Maybe it is because mom and dad said they have to go, should go or are expected to go to college. All of these are extremely poor reasons for going to college! You should go to college to learn how to learn!

If you are currently in any college, or recently graduated from one of the best online colleges, I’m sure the question has crossed you mind, “How much of all this knowledge am I expected to remember?”

Actually, discounting the fundamentals if you are much focused and studying a specialized field, you are expected to remember very little. What you are expected to remember are the fundamentals of reading, writing and arithmetic and the fundamentals of your specialized field, if you have one. (For those liberal arts students, or even business students, make sure you learn as much as possible about reading, writing and arithmetic.) job_career

After graduation, only those fundamentals are going to be important. With few if any exceptions, your employer is going to want you to learn the company way, the company policies, the company rules, the company concepts, etc.

This really spotlights the importance of participating in a work/study program or an internship while you are in college, if one is available. Then, you will not only be learning in classes, but you will be learning knowledge and on-the-job skills to be used for years to come, maybe for a lifetime!

When and where does learning take place?

Logically, students, and even some parents and teachers, believe learning takes place in the classroom. No, it does not! Exposure to thoughts, ideas, concepts and theories happen in the classroom. However, learning (defined as both understanding and retention) actually happens later.

Do you really want to excel in a particular class? Then try these two steps:

1. Within 90 minutes after every class, spend at least 20 to 40 minutes reviewing and studying your notes; if you are taking online classes, review the given content of text, video, graphics or personal notes after first being exposed to new material.

2. In the evening, or sometime before bed, find a quiet place or a place you find conducive to concentration (maybe with music or some type of background sound), and study the material a second time. Study until you understand the material and have some confidence in that understanding.

During Step 2 above is where learning takes place! If you do not have “some confidence in that understanding,” then be sure to ask the instructor, other students, student tutors, or someone already with the knowledge and working in the field, to give you some help.

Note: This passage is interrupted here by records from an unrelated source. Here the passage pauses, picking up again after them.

Calculated properties

* W4S3Se5 (space group P3m1), P3m1 order with 25% unlike pairs: LDA calculated bandgap energy 0.5 eV
* Cd1 P2 (space group I4122, tetragonal): rSCAN calculated bandgap energy 1.0 eV [measured: Cd1 P2 (phase not stated): band gap = 2.02 eV]
* YScInN3 (space group Cmmm): WC calculated bandgap energy 0.4 eV
* Nb1 O5 Ta1 (space group C2/m, monoclinic), -2.4% uniaxial strain along [010]: r²SCAN calculated bandgap energy 2.6 eV
* Ge1 Hf1 O4 (space group R-3m, rhombohedral): GW (G0W0 from PBE) calculated bandgap energy 2.7 eV
* MnCoNi6 (space group R-3m), at 16 GPa: GGA-PBEsol calculated bandgap energy 0.0 eV
* MgO2 (space group Pa-3), +0.5% biaxial strain in the (110) plane: HSE06@PBE calculated bandgap energy 6.5 eV [measured: MgO2 (Pa-3): optical gap = 4.41 eV (nanostructure, UV-Vis absorption)]
* ScMn5Sn2C2 (space group I4/mmm), +1.5% biaxial strain in the (110) plane, other dimensions held: GGA-PBE calculated bandgap energy 0.0 eV
* Ge1 Si7 (space group R3m, rhombohedral): GGA-PBEsol calculated bandgap energy 0.4 eV
* Ba3WO6 (space group R-3), +1.6% biaxial strain in the (0001) plane: PBE0@PBE calculated bandgap energy 5.4 eV
* Al2 Gd1 O6 Yb1 (space group P-3m1, trigonal): HSE (remark: 4f levels left out) calculated bandgap energy 5.2 eV
* 4H-SnSe2 (space group P63mc, hexagonal): GW (G0W0 from PBE) calculated bandgap energy 0.6 eV [measured: SnSe2 (P-3m1): band gap = 1.03 eV]
* rhombohedral LaAlO3, +0.75% uniaxial strain along [11-20]: GGA-PBEsol calculated bandgap energy 3.7 eV [measured: unstrained LaAlO3 (R-3c): band gap = 5.6 eV (single crystal, optical measurement)]
* Co1 Hf1 W1 (space group Fmmm, orthorhombic), +1.5% biaxial strain in the (100) plane, other dimensions held: GGA-PBEsol calculated bandgap energy 0.0 eV
* Ba1 Bi1 Na1 O6 Zr1 (space group P4/nmm, tetragonal), -1.5% uniaxial strain along [110], other dimensions held: SCAN calculated bandgap energy 2.0 eV
* Al1 Cs1 Se1 Te1 (space group Fmmm, orthorhombic), +3% uniaxial strain along [010]: GGA-PBE calculated bandgap energy 2.3 eV
* Nb1 O8 Ti2 W1 (space group Cm, monoclinic), +1% biaxial strain in the (001) plane: WC calculated bandgap energy 0.0 eV
* CdI2-type MgI2, -1.2% biaxial strain in the (0001) plane: HSE06@PBE calculated bandgap energy 4.4 eV
* S1 Se1 W1 (space group P-3m1, trigonal), -2.4% uniaxial strain along [1-100]: PBE0 calculated bandgap energy 1.9 eV [measured: S1 Se1 W1 (P3m1): optical gap = 1.9 eV (film, 1 layer, 0 K, photoluminescence)]
* Cd6 S3 Se1 Te2 (space group Pmm2, orthorhombic): PBE+D2 calculated bandgap energy 0.6 eV
* Fe1 Pt3 (space group R-3m, rhombohedral): WC calculated bandgap energy 0.0 eV
* Al2 C3 Cs3 Nb1 (space group P-62m, hexagonal), +6.75% shear strain between [1-100] and [11-20]: GGA-PBE calculated bandgap energy 0.0 eV
* InAlO3 (space group R3m), -2.25% biaxial strain in the (10-10) plane, other dimensions held: HSE06@PBE calculated bandgap energy 3.9 eV
* ZrPtSi (space group F-43m), -1.5% biaxial strain in the (001) plane, other dimensions held: GW (G0W0 from LDA) calculated bandgap energy 1.7 eV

However, if you regularly follow these two simple steps, 95 percent of the time you will excel in that class and probably receive an “A” grade. There has been much fascinating research conducted over the past ten to twenty years on memory and the human brain.

Part of this research has revealed that, for most people, review of material 30 to 90 minutes after first exposure, followed by a second review about three days later and following that with a review about three to twelve weeks later (some research, as I remember, recommends 6 months), and you will remember the material for a lifetime!

The numbers are going to vary depending on the subject and the individual. But what have you got to lose? Give it a try!

The Highest Level of Learning

The above two steps will get you to what is called the “understanding level of learning” very quickly. But there are two higher levels of learning, application and correlation.

Once you understand the material, you must apply the material. It does no good to learn something, but then not use that knowledge for some useful purpose. At the very least, especially while in college, study about how your learning is applied in the real world.

For example, how is it used to manufacture a product (e.g., put camber in an aircraft wing), make a product work (e.g., increase of decrease that camber), cause a product to work (e.g. increase the velocity of air flowing over that camber) or aid or enhance how a product works (e.g. modify that camber with flaps or slats). The preceding examples are from aviation, my particular chosen career field, but there are an infinite number of other examples.

Finally, use this new understanding in your everyday world. Build a flying model! No longer wonder why that 200 ton Boeing 747 actually gets off the ground as it rumbles down the runway or flies overhead. Explain the concept to your children or grandchildren. You are now exhibiting the highest level of learning. It is called “correlation.”